The good news is that everything described above is not only possible, but well understood. It's all been reduced to recipes that you can follow. Lots of people have built cabs with these features. The software infrastructure that supports all of this is mature, and it's specifically designed with all of these features in mind. There's no need to "hack" anything to trick the software into doing these things; the software already knows all about backbox displays, DMDs, nudging, plungers, and feedback devices. You just need to tell it what you have installed, and it'll take advantage of it to create a great playing experience.
Most importantly, the whole setup can be built by a committed DIYer. That's where this guide comes in. We'll explain how to implement all of the things that go into a virtual pin cab, covering the best DIY solutions as well as the commercial product options.

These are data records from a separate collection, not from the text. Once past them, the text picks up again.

DFT results

## InGaZnO4 (amorphous, low density, 4.75 g/cm³), O atom (bonded to 1 In, 1 Ga and 1 Zn; 3.74 Å from the defect) at interstitial H (charge -1; as H on metal; nearest metals In at 1.8 Å, Ga at 2.8 Å, In at 3.1 Å, In at 3.1 Å and Zn at 3.2 Å)
LAK on r2SCAN geometries results
remark: such values missed their lab check; a learned potential made the glass; usually not the lowest form at this charge
quadrupole coupling C_Q of ¹⁷O: 5.03 MHz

IrCoTi2 (Fm-3m)
functional: DFT (r2SCAN)
calculated band gap with spin-orbit coupling: 0.00 eV

HfTe (Pnma)
functional: hybrid DFT (HSE06)
calculated band gap with spin-orbit coupling: 0.00 eV

Pd4Ca2Sb3As (P-4m2)
functional: hybrid DFT (HSE06)
calculated band gap with spin-orbit coupling: 0.00 eV

Zn15Au2Hf2 (R-3m)
functional: DFT (r2SCAN)
calculated band gap with spin-orbit coupling: 0.00 eV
Calculated properties

CH2CH* + O* -> C2H2* + OH* on Ir (211) by RPBE//rev-vdW-DF2 -> activation barrier from the separately adsorbed reactants 2.32 eV
H2(a) + O(a) → OH(a) + H(a) on Ru(10-11) by RPBE//rev-vdW-DF2 -> activation barrier from the separately adsorbed reactants 1.07 eV
reaction MoO2(acac)2* + H* → MoO2(acac)* + Hacac* on Mo(110) precovered with 9.1 H per nm², 1.75 nm² cell, Hacac: acetylacetone (enol), acac: acetylacetonate by rev-vdW-DF2 (remark: this method missed its lab check on clean surfaces' barriers; the barrier may be too high, as the path starts above the reactants' lowest state; the barrier may be too low, as DFT didn't follow the whole path; a lower path may have been missed; DFT didn't follow the whole path) -> activation barrier from the separately adsorbed reactants 2.18 eV
acac* + CH3OH* → Hacac* + CH3O* on Pt(111), Hacac: acetylacetone (enol), acac: acetylacetonate by RPBE//rev-vdW-DF2 (remark: the top lies below the separated reactants or products) -> activation barrier from the separately adsorbed reactants 0.35 eV
reaction Rh(acac)2* + O* → Rh(acac)* + CH3C(O)2CHC(CH3)O* on Rh(211), acac: acetylacetonate by rev-vdW-DF2 (remark: this method missed its lab check; DFT didn't follow the whole path; further bonds break past the saddle) -> activation barrier from the separately adsorbed reactants 1.76 eV
the reaction Sc(N(CH3)2)* + H* → Sc* + HN(CH3)2* on Al/Sc-terminated Al3Sc(111) by RPBE//rev-vdW-DF2 (remark: the saddle is only one stage's, and another may be higher; DFT didn't follow the whole path) -> activation barrier from the separately adsorbed reactants 1.00 eV
reaction H2O* + O* → 2 OH* on Si-terminated tetragonal MoSi2(112) by RPBE//rev-vdW-DF2 (remark: a lower minimum lies just before the saddle; the top lies below the separated reactants or products) -> activation barrier from the separately adsorbed reactants -0.19 eV
the reaction Al(CH3)2Cl2* + Ir(CO)3* → Ir(CH3)(CO)3* + Al(CH3)Cl2* on Al/Ir-terminated IrAl(110) by optB88-vdW//rev-vdW-DF2 (remark: the same calculation in rev-vdW-DF2 missed its lab check; further bonds break past the saddle) -> activation barrier from the separately adsorbed reactants 1.12 eV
The reaction SbH3(g) → SbH2* + H* (dissociative adsorption) at neighbouring atoms of two dimers in one row (bare Si and bare Si) on adsorbate-free Si(001)-(2×1) (2.36 nm² surface cell) was studied in r2SCAN+rVV10 (remark: this method missed its lab check on barriers; a state with two lone dangling bonds may have a lower, spin-polarized form), where its Ea from the adsorbed state equals 0.08 eV, its transition state energy with respect to the isolated reactants equals -0.58 eV and its barrier for the reverse reaction equals 1.95 eV.
Within r2SCAN+rVV10, the reaction O-H* + MoCl5 → O-MoCl4* + HCl on a-SiO2 (4.1 OH/nm²) (1.45 nm² supercell) (remark: this method missed its lab check on barriers; a lower path may exist; one patch of a glass that a learned potential made; the slab has a lower form) is found to have an activation barrier relative to the adsorbed state of 0.66 eV and a TS energy relative to separated reactants of -0.41 eV.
DFT results

Calculations on the (1 1 0) surface plane of copper germanium selenide [No. 36] (11.7 Å thin film) with HSE yield an ionization potential (IP) of 5.59 eV.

Task: estimate the DFT (PBEsol) result for orthorhombic Cu2MgO3 [Pmmn, no. 59] (uniaxial strain ∥ [100]: +0.5%).
Answer: E_strain 0.163 meV/atom and uniaxial stress (+ tensile, − compressive) 1.349 GPa

Q: What does MACE-MPA-0 (machine-learned potential) give for rhombohedral Co3Ge2S2 [R-3m, no. 166] (+6.75% [0001]/[1-100] shear strain)?
A: The E_strain is 13.88 meV/atom and the tangential stress is 4.540 GPa.

Q: What does DFT (PBEsol) give for β-bismuth sesquioxide (+1% isotropic strain within the (001) plane)?
A: The E_strain is 0.291 meV/atom and the average of the two in-plane principal stresses (tension taken as positive) is 0.633 GPa.

Q: What does MACE-MPA-0+D3(BJ) (machine-learned potential) give for alpha-CF4 [C2/c] (+1.5% biaxial strain in the (001) plane)?
A: The E_strain is 0.063 meV/atom and the average of the two in-plane principal stresses (tension taken as positive) is -0.025 GPa.

Task: estimate the DFT (r2SCAN) result for Ag2ZnSiS4 [I-4] (-1.5% biaxial strain in the (001) plane).
Answer: E_strain 1.982 meV/atom and average of the two in-plane principal stresses (tension taken as positive) -0.998 GPa

Q: What does MACE-MPA-0 (machine-learned potential) give for triclinic Ag2AlGaSe6Zn2 [P1, no. 1] (uniaxial strain ∥ [010]: -1.5%)?
A: The E_strain is 0.917 meV/atom and the uniaxial stress (+ tensile, − compressive) is -0.775 GPa.

Task: estimate the DFT (r2SCAN) result for tetragonal O5Sc2Sr2 [P4/mmm, no. 123] (uniaxial strain ∥ [100]: -3%).
Answer: E_strain 0.906 meV/atom and uniaxial stress (+ tensile, − compressive) -0.720 GPa

Q: What does rigid-ion Morse (force field) give for A-gadolinium sesquioxide (+5.4% [11-20]/[1-100] shear strain)?
A: The E_strain is 3.156 meV/atom and the tangential stress is 1.270 GPa.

DFT results

Task: estimate the r2SCAN result for Am2O2At [C2/m].
Answer: net spin moment (with spin-orbit coupling) 12.70 μB per formula unit

Q: What does r²SCAN+rVV10 give for RbK2Np3S8 [Cm]?
A: The net spin moment (with spin-orbit coupling) is 7.64 μB per formula unit.

Q: What does r2SCAN give for Zr12Co5Bi [Immm]?
A: The net spin moment (with spin-orbit coupling) is 3.92 μB per formula unit.

Task: estimate the r2SCAN result for Ba7Pt3 [P63mc].
Answer: net spin moment (with spin-orbit coupling) 0.34 μB per formula unit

Hf$_{2}$MoO$_{6}$ (P$\bar{1}$, #2); r2SCAN+U; shear modulus 115 GPa; Young's modulus 297 GPa; Poisson ratio 0.29; density 9.06 g/cm³; hydrostatic bulk modulus 235 GPa; universal anisotropy index 0.83
TaPtGa (P6$_{3}$/mmc, #194); r2SCAN; states at the Fermi level 0.62 per eV per atom
MnAsS (Pmn21); r2SCAN; states at the Fermi level 0.31 per eV per atom
La$_{6}$Si$_{2}$AsI$_{3}$ (C2/m, #12); r2SCAN+rVV10; mean Bader basin volume (La) 25.5 Å³; mean Bader basin volume (Si) 36.1 Å³; mean Bader basin volume (As) 35.3 Å³; mean Bader basin volume (I) 43.5 Å³
SrB$_{2}$Se$_{4}$ (R$\bar{3}$, #148); r2SCAN+rVV10; electron density of states mass 4.7 m_e; effective density of conduction states at 300 K 2.5e+20 per cm³; distance to the next conduction band 0.00 eV; hole mass 1.8 m_e; hole density of states mass 4.3 m_e; effective density of valence states at 300 K 2.2e+20 per cm³
Y$_{5}$Cu$_{2}$Ag (I4/mcm, #140); r2SCAN; states at the Fermi level per eV per atom of its element (Y 4d) 1.20; states at the Fermi level per eV per atom of its element (Cu 3d) 0.078; states at the Fermi level per eV per atom of its element (Ag 4d) 0.063
sillenite-type Bi$_{12}$VO$_{20}$; r2SCAN+U; net magnetic moment 0.00 μB per atom
Tb$_{2}$SnS$_{5}$ (Pbam, #55); r2SCAN; hole mass (along a) 0.61 m_e; hole mass (along b) 1.6 m_e; hole mass (along c) 1.7 m_e
C$_{12}$H$_{23}$NO$_{6}$ (P1, #1); r2SCAN+rVV10; mean electron effective mass 32.00 electron masses
Y$_{6}$BiP$_{4}$ (Cmcm, #63); r2SCAN+rVV10; elastic constant (C44) 41.3 GPa; elastic constant (C55) 49.1 GPa; elastic constant (C66) 68.7 GPa
Ni$_{7}$Pt$_{5}$ (P2, #3); r2SCAN; bulk modulus 218 GPa
Mo1 O5 U1 (#54); r2SCAN+U; electrons per atom (filled shells, U 6d) 1.5; band centre from the valence band top (filled shells, U 6d) -4.49 eV; electrons per atom (filled shells, U 5f) 2.5; band centre from the valence band top (filled shells, U 5f) -2.04 eV; electrons per atom (filled shells, Mo 4d) 3.5; band centre from the valence band top (filled shells, Mo 4d) -4.70 eV
Ni$_{5}$Ga$_{2}$Si (I4/mmm, #139); r2SCAN; resistivity times mean free path along worst axis 13.6 ×10⁻¹⁶ Ω m²
TlCd3(CO3)4 (R32); r2SCAN; mean Bader basin volume (Tl) 21.1 Å³; mean Bader basin volume (Cd) 14.6 Å³; mean Bader basin volume (C) 3.2 Å³; mean Bader basin volume (O) 14.1 Å³
CaLa$_{2}$Pd$_{4}$Al$_{3}$ (P$\bar{4}$m2, #115); r2SCAN; width of hyperbolic range 0.00 eV; mean interband ε2 from 800 to 2500 nm 37
ordered Ta$_{0.5}$Nb$_{0.5}$ (Pm$\bar{3}$m, #221); r2SCAN; reflectance (450 nm) 49 %; reflectance (550 nm) 43 %; reflectance (633 nm) 50 %; reflectance (650 nm) 53 %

crystal  symmetry  case  functional  remark  result  observed
trigonal Cr2Ge3MoO18Sr6  P-3m1, trigonal  -  r2SCAN  -  enthalpy of formation -2.62 eV per atom  -
tetragonal AlBiO6PbTi  P42/m, tetragonal  -  PBEsol  -  bulk modulus 70 GPa  -
rhombohedral B8Hf3O24SiSr4  R-3, rhombohedral  -  r²SCAN+rVV10  -  rigidity modulus 53 GPa; modulus of elasticity in tension 139 GPa  -
monoclinic Al5HN5NaO  C2/m, monoclinic  -  r2SCAN  -  calculated band-gap energy 3.95 eV  -
monoclinic AsNaPtS2  P21, monoclinic  -  r²SCAN, over all directions  -  electron effective mass 0.63 m_0  -
trigonal As6In5LaSr2  P3m1, trigonal  (11-20) surface plane  r2SCAN  on (11−20), N next to La and Sr, H to As  final-state energy for NH3 dissociation onto adjacent sites (r2SCAN) -1.05 eV  -
Na13Ta3W2Se20  Cc  (10-2) surface  r²SCAN+rVV10  perhaps lowered by a distortion  surface energy γ 0.28 J/m^2  -
monoclinic Ca2O7Ta2  P21, monoclinic  -  HSE06  -  calculated direct gap E_g^dir 4.94 eV  -
monoclinic P3RbSi2  C2/c, monoclinic  -  r2SCAN  -  ρ 2.76 g/cm³; signed distance to the hull of all other phases (positive above) -84 meV/atom; cohesive energy E_c 3.82 eV per atom  -
monoclinic Ca7Ge6La4  C2/m, monoclinic  (100) surface plane  r2SCAN  -  work function φ 2.42 eV  -
Rb2HgSe2  I4/mmm  -  r²SCAN+rVV10, with faces that a learned potential relaxed and DFT didn't  -  formation energy of a 5 nm nanoparticle from MLIP-relaxed slabs (no DFT relaxation) -0.910 eV per atom  -
tetragonal OPb  P4/n, tetragonal  -  HSE06+D3  -  calculated band-gap energy 2.32 eV  OPb (tetragonal alpha-OPb, P4/nmm): band gap 1.9 eV (optical measurement)
orthorhombic F4PrRb  Pnma, orthorhombic  ion: F, by: vacancy, directions: 1  r²SCAN+rVV10 (on a learned potential's structures, which DFT didn't relax again where its forces were small, with any size correction from that potential's own relaxations)  -  F vacancy migration barrier along the lowest-energy path 0.34 eV  -
cubic CoMn2Ni  Fm-3m, cubic  -  r2SCAN  -  magnetic moment per atom 2.27 μB per atom  -
SrCaSiO4  P21/c  (010) surface  r2SCAN  -  ionization potential (IP) 4.70 eV  -
monoclinic NbS48V27  C2/m, monoclinic  -  r2SCAN  -  atomic volume 17.9 A^3/atom  -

Calculated properties

According to DFT (r2SCAN), Zr2CO in R-3m, rhombohedral (-1% axial strain in the [0001] direction) has an avg. transverse strain εT of 0.262 %.
According to hybrid DFT (HSE06), Si3GeO8 in Pmmm, orthorhombic has an atomic volume of 8 Å^3/atom.
At the HSEsol level, Ca2Y2AgAuTe6 in Amm2 shows a calculated VBM–CBM gap of 1.3 eV.
At the DFT (r2SCAN) level, Co7In in Fm-3m, cubic (lattice parameters set to Rh7In values) (remark: without LO-TO splitting) shows a highest optical phonon frequency at Γ of 232 cm-1.
At the DFT (PBEsol) level, ErSeF in P4/nmm, tetragonal shows a theoretical density of 8.588 g cm⁻³, a mean nearest-neighbour distance of 2.582 Å, an a-axis lattice constant of 3.821 Å, a cell length c of 7.024 Å and an average nearest-neighbor distance at the 13-coordinate Se site of 3.125 Å.
At the PET-OMAD-S (machine-learned potential) level, Mg4ZnCd3Ga4 in P-43m, cubic (remark: without LO-TO splitting) shows a highest optical phonon frequency at Γ of 236 cm-1.
At the hybrid DFT (HSE06) level, LiCaIrH6 in F-43m, cubic shows a calculated VBM–CBM gap of 4.8 eV.
At the DFT (LDA) level, Ti4RuPd in P4/mmm (-1% biaxial strain in the (001) plane) (remark: doubtful: the average over energy may be far from the value at the Fermi level itself, and can even change the other way) shows a DOS near EF (about ±0.2 eV) of 0.723 states/eV per atom.
According to vdW-DF2, Ca2HgZnSe4 in R3m, rhombohedral has a hole conductivity effective mass (directional harmonic mean) of 0.197 m_e.
According to r2SCAN+rVV10, La2NiP2 in I4/mmm, tetragonal has a DOS near EF (about ±0.2 eV) of 0.260 states/eV per atom.
At the DFT (r2SCAN) level, BaAgP in I41md, tetragonal shows an atomic volume of 26 Å^3/atom. In the lab, BaAgP (P63/mmc) shows a volume of 25.76 Å³/atom (diffraction).
At the DFT (PBEsol) level, ScZn2Al in P4/mmm, tetragonal shows a direction-averaged ρλ of 8.660 10⁻¹⁶ Ω m², a ρλ perpendicular to the c-axis of 9.494 10⁻¹⁶ Ω m², a c-axis resistivity–mean free path product of 7.366 10⁻¹⁶ Ω m², a VRH Poisson's ratio of 0.247, a speed of sound (longitudinal, polycrystalline) of 5.546 km/s and an aggregate shear-wave velocity VS of 3.213 km/s.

By the way, "DIY" doesn't mean "poor man's", which is the way a lot of people think of it. In fact, it's really quite the opposite these days, thanks to technologies like ubiquitous computing, 3D printing, and the relentless pace of progress in electronics. DIY means you can build exactly what you want. It means you don't have to settle for what some marketing department thought was good enough for the least common denominator. Yes, you do still see forum discussions about "hacks" and cheap solutions. That's not what this guide is about. The approaches we'll cover in this guide are modern, no-compromises solutions. Some of them have capabilities that you simply can't find in the commercial alternatives.